Nell and Elowyn mostly kept to themselves at home when she wasn’t working. He didn’t have to work – none of the stranded pilots did. They didn’t need food, and they weren’t interested in owning anything. If they couldn’t carry it, they didn’t need it – this philosophy was part and parcel of being a Marenian. It was how they had finally adapted to a planet with too many people and not enough land. They didn’t even need to live in homes anymore, having selectively bred themselves over twenty-three generations to be unaffected by temperature changes or ultraviolet rays. Some did live in homes on Marenia out of habit or convenience, and most pilots on Earth did as well, but it wasn’t uncommon to see one hanging out with homeless people under overpasses or near street corners. They were comfortable wherever they happened to be.
The Marenians got along with the homeless population uncommonly well. They had in common their philosophy of “less is more”, albeit perhaps unwillingly for some of the homeless. Soon the Marenians and homeless had developed a spiritual system – not a religion – about this, encouraging others to get rid of their addiction to things. They explained that there was a reason that the Earth language used the word “possession” to refer to things as well as being taken over by demons.

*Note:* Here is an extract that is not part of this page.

Q: What does ML-r²SCAN and r²SCAN+rVV10 give for calcium chloride in P6_3mc?
A: The lattice contribution to the static dielectric constant is 2.92.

It had to be a spiritual system because a religion would require stuff – books or buildings, for instance, and this was totally opposed to their beliefs. Of course, many years later, after the founders had died and no more new Marenians came to Earth, their simple way was converted like all other spiritual paths had been and there were not only cathedrals to “less is more” but also gift shops with plastic trinkets made in China.
Very amusing story. Thank you 🙂👍
You are welcome. I keep finding these pictures that keep needing back stories. So thanks to whoever posed and photographed and posted them originally. It is almost easy after that. I guess it is like making soup – start with good ingredients and it all comes together.